__WHAT THIS EXERCISE ASKS__
- 1) According to the article about China's National People's Congress, how often does the National Congress of the Communist Party meet?
- 2) Check each statement against the article about China's National People's Congress. Answer yes if it agrees and no if it does not, and quote the deciding words exactly.
(a) The People's Congress has turned down several laws since its first session.
(b) Jin Zhong is the chief editor of a Hong Kong news magazine.
(c) According to Jin Zhong, the voices in the debates about political reforms are equally loud.

__EXTRACT PROVIDED__
"""

China's National People's Congress Kicks Off

In a kind of dress rehearsal for the upcoming Olympic Games, a million volunteers have descended on Beijing to help thousands of security officials maintain order. Not for sports fans from all over the world but for the roughly 3,000 delegates of the National People’s Congress, who have gathered for their annual meeting. At the opening, Prime Minister Wen Jiabao delivered a two-and-a-half- hour speech outlining the government’s priorities and plans for the coming year.

Wen Jiabao's opening speech was two-and-a-half hours long

Wen Jiabao's opening speech was two-and-a-half hours long

The National People’s Congress is the highest organ of the Chinese state according to the constitution. But in practice, the Communist Party stands above the state. The Party elects the delegates. They determine the agenda. And they prepare the annual sessions in great detail. The effort is worth it -- since its first session in 1954 the People’s Congress has never once rejected a single law.

Of course, there are fierce discussions about the country’s future course within China too -- the problems are pressing enough. But the discussions take place before the People’s Congress -- in small circles of power where opposing factions within the Communist Party sort out their differences.

So the People’s Congress is really just a stage for a script, which is played out behind the scenes. This year, there are two major matters -- the Olympic Games in August, which will elicit even more emphasis on unity and stability than usual.

All about people

The other is the 17th National Congress, which took place last autumn. The National Congress of the Communist Party meets every five years and sets the rough political agenda. The People’s Congress then has to implement it.

This time it’s all about people. President Hu Jintao and Prime Minister Wen Jiabao will both be re-elected to five-year terms. And because the Communist Party is loath to leave anything to chance, two probable future heads of state, due to take over the reins in 2013, will be appointed vice-president and deputy prime minister. It all has more to do with the rituals of a religious order than with democracy.

The word “democracy” was uttered by President Hu Jintao over 60 times last October in a speech partly devoted to developing “socialist democracy”. However, Hu also made it very clear that the point of the political reforms was to guarantee the long-term rule and stability of the party and state.

No hope for political reform

Jin Zhong, the chief editor of the Hong Kong news magazine “Open” is not optimistic about change:

“There is no hope for political reforms in Hu Jintao’s current term of office. The government already has too many practical problems.”

“It is under enormous pressure because of social instability, the growing gap between the poor and the rich, corruption and the catastrophic state of the environment. And on top of that, there are the Olympic Games this year, which will cost the government a lot of time, money and energy.”

Some public debate

There has been some public debate about political reform over the past year. But conservative voices did their best to quell any demands, which became too loud, says Jin Zhong.

“In China, there have always been debates about political reforms, about the differences between civil society and the government. But the voices are not equally loud. The government controls the state media.”

The People’s Congress will discuss not reform of the political system but reform of the political apparatus. The government wants to re-centralise power as much as possible -- especially in the areas of energy, finance, agriculture, transport and the environment.

However, experts point out that previous drives for administrative reform have led to more public servants only and not really to concrete change.

"""

__DATASET CONTENT__
"""

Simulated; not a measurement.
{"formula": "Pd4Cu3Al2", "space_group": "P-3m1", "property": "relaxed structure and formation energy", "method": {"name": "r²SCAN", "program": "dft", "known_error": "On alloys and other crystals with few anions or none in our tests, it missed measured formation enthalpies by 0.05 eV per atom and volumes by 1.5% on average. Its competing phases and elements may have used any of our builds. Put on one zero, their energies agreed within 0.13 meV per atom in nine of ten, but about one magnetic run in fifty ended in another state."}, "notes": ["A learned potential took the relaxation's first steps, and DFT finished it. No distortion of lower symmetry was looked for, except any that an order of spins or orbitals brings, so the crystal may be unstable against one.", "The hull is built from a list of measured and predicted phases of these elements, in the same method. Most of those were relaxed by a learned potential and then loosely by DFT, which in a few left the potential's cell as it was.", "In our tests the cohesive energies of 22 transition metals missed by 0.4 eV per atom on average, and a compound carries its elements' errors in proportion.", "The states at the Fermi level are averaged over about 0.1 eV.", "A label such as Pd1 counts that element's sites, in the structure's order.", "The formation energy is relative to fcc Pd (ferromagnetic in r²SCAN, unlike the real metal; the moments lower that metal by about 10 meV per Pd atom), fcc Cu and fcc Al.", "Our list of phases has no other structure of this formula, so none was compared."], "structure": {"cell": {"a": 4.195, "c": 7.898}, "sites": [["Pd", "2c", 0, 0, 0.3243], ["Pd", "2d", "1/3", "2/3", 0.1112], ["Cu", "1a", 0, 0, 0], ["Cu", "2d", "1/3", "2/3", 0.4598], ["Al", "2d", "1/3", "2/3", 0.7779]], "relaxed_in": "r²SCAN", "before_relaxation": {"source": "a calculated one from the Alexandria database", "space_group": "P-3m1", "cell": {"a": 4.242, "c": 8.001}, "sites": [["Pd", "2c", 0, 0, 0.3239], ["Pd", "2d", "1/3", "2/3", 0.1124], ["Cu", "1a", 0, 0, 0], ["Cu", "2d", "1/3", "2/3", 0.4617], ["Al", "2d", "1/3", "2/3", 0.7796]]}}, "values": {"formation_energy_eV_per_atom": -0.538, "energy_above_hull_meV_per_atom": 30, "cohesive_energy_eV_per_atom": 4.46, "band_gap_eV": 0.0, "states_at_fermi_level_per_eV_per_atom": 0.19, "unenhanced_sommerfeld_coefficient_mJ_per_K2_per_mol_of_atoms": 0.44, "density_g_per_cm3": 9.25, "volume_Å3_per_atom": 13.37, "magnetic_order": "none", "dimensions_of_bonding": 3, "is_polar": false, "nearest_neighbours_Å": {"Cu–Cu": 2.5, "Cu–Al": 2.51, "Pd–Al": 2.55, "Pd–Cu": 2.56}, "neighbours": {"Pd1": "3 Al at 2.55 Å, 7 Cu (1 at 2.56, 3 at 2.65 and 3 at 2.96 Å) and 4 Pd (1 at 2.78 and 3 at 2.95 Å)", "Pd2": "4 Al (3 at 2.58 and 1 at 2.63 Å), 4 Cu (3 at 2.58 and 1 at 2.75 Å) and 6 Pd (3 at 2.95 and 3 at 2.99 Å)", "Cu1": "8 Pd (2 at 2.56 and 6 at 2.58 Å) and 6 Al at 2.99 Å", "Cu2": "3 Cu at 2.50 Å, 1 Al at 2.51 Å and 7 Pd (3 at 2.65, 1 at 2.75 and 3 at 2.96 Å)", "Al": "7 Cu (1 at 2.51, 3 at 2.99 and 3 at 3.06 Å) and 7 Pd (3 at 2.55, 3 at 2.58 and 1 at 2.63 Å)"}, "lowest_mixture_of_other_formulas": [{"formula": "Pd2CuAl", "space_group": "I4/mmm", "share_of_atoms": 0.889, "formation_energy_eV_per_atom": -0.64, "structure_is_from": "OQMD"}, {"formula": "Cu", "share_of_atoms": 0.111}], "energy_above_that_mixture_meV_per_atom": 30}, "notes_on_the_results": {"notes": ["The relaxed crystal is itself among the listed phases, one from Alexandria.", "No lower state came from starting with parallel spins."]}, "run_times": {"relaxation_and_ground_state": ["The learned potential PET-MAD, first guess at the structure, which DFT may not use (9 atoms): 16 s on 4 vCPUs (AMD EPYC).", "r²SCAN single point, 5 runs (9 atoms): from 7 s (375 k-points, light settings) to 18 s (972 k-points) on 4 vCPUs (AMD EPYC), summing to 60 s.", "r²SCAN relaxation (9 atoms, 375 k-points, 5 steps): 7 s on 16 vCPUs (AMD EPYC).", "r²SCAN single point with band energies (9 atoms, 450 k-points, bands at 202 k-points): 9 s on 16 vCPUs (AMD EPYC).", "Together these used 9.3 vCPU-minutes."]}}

"""

__RESPONSES BY TASK__
- 1) It meets every five years.

- 2)
(a) No: "since its first session in 1954 the People’s Congress has never once rejected a single law"
(b) Yes: "Jin Zhong, the chief editor of the Hong Kong news magazine “Open”"
(c) No: "But the voices are not equally loud."